## [Exercise objective]
According to the publication entry on aspen modeling, what fire rotation was estimated for the historic fire regime?

Text Block Start

Author: Strand, Eva K.; Bunting, Stephen C.; Vierling, Lee A.

Date: 2012

Source: In: Kerns, Becky K.; Shlisky, Ayn J.; Daniel, Colin J., tech. eds. Proceedings of the First Landscape State-and-Transition Simulation Modeling Conference, June 14–16, 2011, Portland, Oregon. Gen. Tech. Rep. PNW-GTR-869. Portland, OR: U.S. Department of Agriculture, Forest Service, Pacific Northwest Research Station: 197-215.

Publication Series: General Technical Report (GTR)

   Note: This article is part of a larger document. View the larger document

Description: Quaking aspen (Populus tremuloides) is declining across the western United States. Aspen habitats are diverse plant communities in this region and loss of these habitats can cause shifts in biodiversity, productivity, and hydrology across spatial scales. Western aspen occurs on the majority of sites seral to conifer species, and long-term maintenance of these aspen woodlands requires periodic fire. We use field data, remotely sensed data, and fire atlas information to develop a spatially explicit landscape simulation model to assess the effects of current and historic wildfire regimes and prescribed burning programs on landscape vegetation composition in the Owyhee Mountains, Idaho. The model is run in the Tool for Exploratory Landscape Scenario Analyses (TELSA) environment. Model outputs depict the future structural makeup and species composition of the landscape at selected time steps under simulated management scenarios. Under current fire regimes and in the absence of management activities, loss of seral aspen stands will continue to occur. However, a return to historic fire regimes, burning 12–14 percent of the modeled landscape per decade, maintains the majority of aspen stands in early and mid seral woodland stages and minimizes the loss of aspen. A fire rotation of 70–80 years was estimated for the historic fire regime while the current fire regime resulted in a fire rotation of 340–450 years. Implementation of prescribed burning programs, treating aspen and young conifer woodlands according to historic fire occurrence probabilities, are predicted to prevent conifer dominance and loss of aspen stands.

Text Block End
Given information Block Start

Simulation summary

According to DFT (r2SCAN), BaSr<sub>2</sub>Ag<sub>2</sub> [P4/mbm] has an Im ε<sub>inter</sub> at ħω = 3 eV of 3.8 and an Im ε<sub>inter</sub> at ħω = 5 eV of 2.6.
When a 2D form of PtSSe [Pm] (N = 2 layers) is calculated with DFT (PBEsol), the conduction band minimum below the vacuum level is 4.67 eV.

When LaCdGa$_{2}$Al$_{4}$ [P4/mmm] is calculated with rSCAN, the electronic density of states near the Fermi level (within about 0.4 eV) is 0.337 states/eV per atom.

We ran DFT-LDA on Ca$_{2}$PdPtIn [C2] (remark: doubtful: it includes the strain energy of another functional's geometry) and found that its mixing enthalpy with respect to C2/c Ca$_{2}$Pt$_{2}$In and C2/c Ca$_{2}$Pd$_{2}$In is -3.408 meV/atom.

We ran hybrid DFT (HSE06) on In substituting for Si (next to 4 Ge, 5 Si, 3 Ta and 2 Ti) in Ti2Ta2Ge3Si5 [C2] (1 in 10) and found that its electronic density of states near the Fermi level (within about 0.4 eV) is 0.226 states/eV per atom.

When Lu$_{2}$MoO$_{6}$(1 0 1) [I$\bar{4}$2m] (slab thickness = 3.9 Å) is calculated with DFT (r2SCAN), the ionisation energy is 6.86 eV.

When D019 MoIr$_{3}$ is calculated with optB88-vdW, the electronic density of states near the Fermi level (within about 0.4 eV) is 0.647 states/eV per atom.

When ZrCuGa(11$\bar{2}$0) [P$\bar{6}$m2] (slab thickness = 10.4 Å) is calculated with HISS, the work function Φ is 4.31 eV.

When the (11-20) surface of MgCd2ZnSe4 [P3m1] (8.4 Å film) is calculated with r2SCAN+D3(BJ) (remark: doubtful: it includes the strain energy of another functional's geometry), the surface energy per unit area is 0.46 J/m^2.

We ran DFT (r2SCAN) on RhPt$_{4}$Al$_{5}$(1 0 1) [P4/m] (slab thickness = 8.5 Å) and found that its work function Φ is 4.51 eV.

We ran PET-MAD-S 1.6 (machine-learned potential) on Ir$_{4}$Bi$_{3}$SbSe$_{4}$ [R3] and found that its formation energy is -0.38 eV/atom.

We ran hybrid DFT (HSE06) on Ta$_{2}$Co$_{3}$Si [P6$_{3}$/mmc] (remark: doubtful: it includes the strain energy of another functional's geometry) and found that its formation energy is -0.17 eV/atom.

We ran r2SCAN+SOC on a silver dopant on a copper site (Ag$_{\mathrm{Cu}}$) (next to 4 Cu, 4 Mg and 4 Pd) in Mg$_{2}$Pd$_{3}$Cu$_{3}$ [Pmmm] (1/12 substitution) (remark: doubtful: it includes the strain energy of another functional's geometry) and found that its substitution energy E$_{sub}$ is -0.06 eV.

We ran PET-OMat-S (machine-learned potential) on Mg$_{4}$SnTeSe$_{4}$ [Cm] (remark: doubtful: the cell and its end members may not have kept one structure) and found that its mixing enthalpy with respect to Imm2 Mg$_{4}$SnTe$_{5}$ and Imm2 Mg$_{4}$SnSe$_{5}$ is 10.08 meV/atom.

We ran DFT (r2SCAN) on a thin (11$\bar{2}$0)-oriented layer of HgGeS (around 9 angstroms thick, outermost germanium swapped out for lead) and found that its calculated direct gap E$_{g}$,dir is 1.147 eV.

When a silicon dopant on a bismuth site (Si$_{\mathrm{Bi}}$) in InBi [P4/nmm] (25% Si-doped) is calculated with DFT (PBEsol), the electronic density of states near the Fermi level (within about 0.4 eV) is 0.472 states/eV per atom.

We ran hybrid DFT (HSE06) on a lithium dopant on a nickel site (Li$_{\mathrm{Ni}}$) in ZrNiAuAl [P$\bar{6}$m2] (1/8 substitution) and found that its substitution energy E$_{sub}$ is 0.89 eV.

We ran hybrid DFT (HSE06) on a neutral Mo vacancy in Ta3W3Mo [R3m] (28-atom cell, from the pure elements) (remark: doubtful: it includes the strain energy of another functional's geometry) and found that its formation energy is 5.42 eV.

When a thin (100)-oriented layer of Ba$_{2}$CdB$_{2}$O$_{6}$ (around 8 angstroms thick, outermost barium swapped out for calcium) is calculated with EV93, the ionisation energy is 4.85 eV.

We ran DFT (r2SCAN) on Nb$_{6}$WPt [I4/mmm] and found that its V/N is 17.3 Å^3/atom.

We ran SevenNet-l3i5+D3(BJ) (machine-learned potential) on a neutral tin vacancy (V$_{\mathrm{Sn}}$) (site 1 of 3) in CdSnO$_{2}$ [P1] (24-site supercell, all Δμ = 0 relative to the elemental phases) and found that its formation energy is 4.13 eV.

When Bi substituting for S in Zr5S2Se8 [P-1] (1 in 4) is calculated with r2SCAN+D3(BJ), the substitution energy E$_{sub}$ is 3.41 eV.

When the (100) surface of YPt5Al2 [I4/mmm] (6.1 Å film) is calculated with hybrid DFT (HSE06), the work function Φ is 4.38 eV.

We ran DFT (PBEsol) on a lead dopant on an antimony site (Pb$_{\mathrm{Sb}}$) in LiCu$_{2}$SbSe$_{4}$ [I$\bar{4}$2m] (1/4 substitution) and found that its substitution energy E$_{sub}$ is -0.02 eV.

When VSnS$_{3}$Se [Ima2] is calculated with DFT (r2SCAN), the unit cell dimension a is 7.668 Å, the b is 10.37 Å and the lattice constant c is 6.728 Å.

{"compound": "BaBi2O4", "space_group": "P63/mmc, hexagonal", "method": "r²SCANh", "computed band gap [eV]": 3.38}
{"compound": "C3H3PN2", "space_group": "Cm", "method": "HSE06", "computed least direct gap [eV]": 5.38}
{"compound": "NaBiTi2O6", "space_group": "Pmc21, orthorhombic", "expt.": "Na0.5Bi0.5TiO3 (alloy, rhombohedral perovskite, R3c): density = 6.01 g/cm³ (ceramic, X-ray density, powder XRD Rietveld)", "method": "r2SCAN", "density [g/cm³]": 6.07, "cohesive energy [eV/atom]": 5.63}
{"compound": "ordered Ba0.5Sr0.5HfO3", "space_group": "I-42m, tetragonal", "method": "r²SCAN+rVV10", "magnetic moment [μB per atom]": 0.00}
{"compound": "CdIn2Se4", "space_group": "P-42m, tetragonal", "method": "r2SCAN", "formation energy [eV per atom]": -0.73}
{"compound": "RbLuF4", "space_group": "P21/m, monoclinic", "method": "HSE06", "computed least direct gap [eV]": 9.04}
{"compound": "monoclinic ZrO2", "space_group": "P21/c", "method": "diffusion Monte Carlo on cohesion (with LDA's fixed nodes, against r²SCAN+rVV10)", "correction by diffusion Monte Carlo to the cohesive energy [eV per atom]": 0.04}
{"compound": "CuAuSn", "space_group": "I4/mmm, tetragonal", "method": "r2SCAN", "volume [Å³ per atom]": 18.1}
{"compound": "Rb2LiMoCl6", "space_group": "P-6m2", "method": "r²SCAN+U+rVV10", "density [g/cm³]": 3.11, "energy above competing phases [meV/atom]": 44}
{"compound": "TaSiAs", "space_group": "P4/nmm, tetragonal", "method": "PBE", "density [g/cm³]": 9.64, "energy above competing phases [meV/atom]": -35, "cohesive energy [eV/atom]": 5.73, "states at Fermi level [per eV per atom]": 0.26}
{"compound": "V6CoRh", "space_group": "Pm-3", "method": "r2SCAN", "density [g/cm³]": 7.55, "energy above competing phases [meV/atom]": 11, "cohesive energy [eV/atom]": 5.03, "states at Fermi level [per eV per atom]": 0.54}
{"compound": "AlPO4", "space_group": "C222, orthorhombic", "method": "r2SCAN", "remark": "without LO-TO splitting", "highest zone-center phonon [cm⁻¹]": 1256}
{"compound": "NaSnN", "space_group": "P63mc", "method": "derived from the RPA on formation and cohesion (on PBEsol's orbitals)", "formation energy per N atom by the RPA [eV]": -0.53}
{"compound": "Li3Sb", "space_group": "Fm-3m, cubic", "method": "derived from the RPA on formation and cohesion (on PBEsol's orbitals)", "formation energy per Li atom by the RPA [eV]": -0.97}
{"compound": "Pb2FeNbO6", "space_group": "C2/m, monoclinic", "method": "the learned potential PET-OMATPES, at its own relaxed structure and not DFT's", "volume in a learned potential, at its own relaxed structure [Å³ per atom]": 15.83, "formation energy in a learned potential, at its own relaxed structures [eV per atom]": -1.865, "energy above rivals in a learned potential, at its own relaxed structures [meV per atom]": 45}
{"compound": "LaTeI", "space_group": "Pnma", "method": "r²SCAN+rVV10", "volume [Å³ per atom]": 35.1}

Given information Block End

## [Solution below]
70–80 years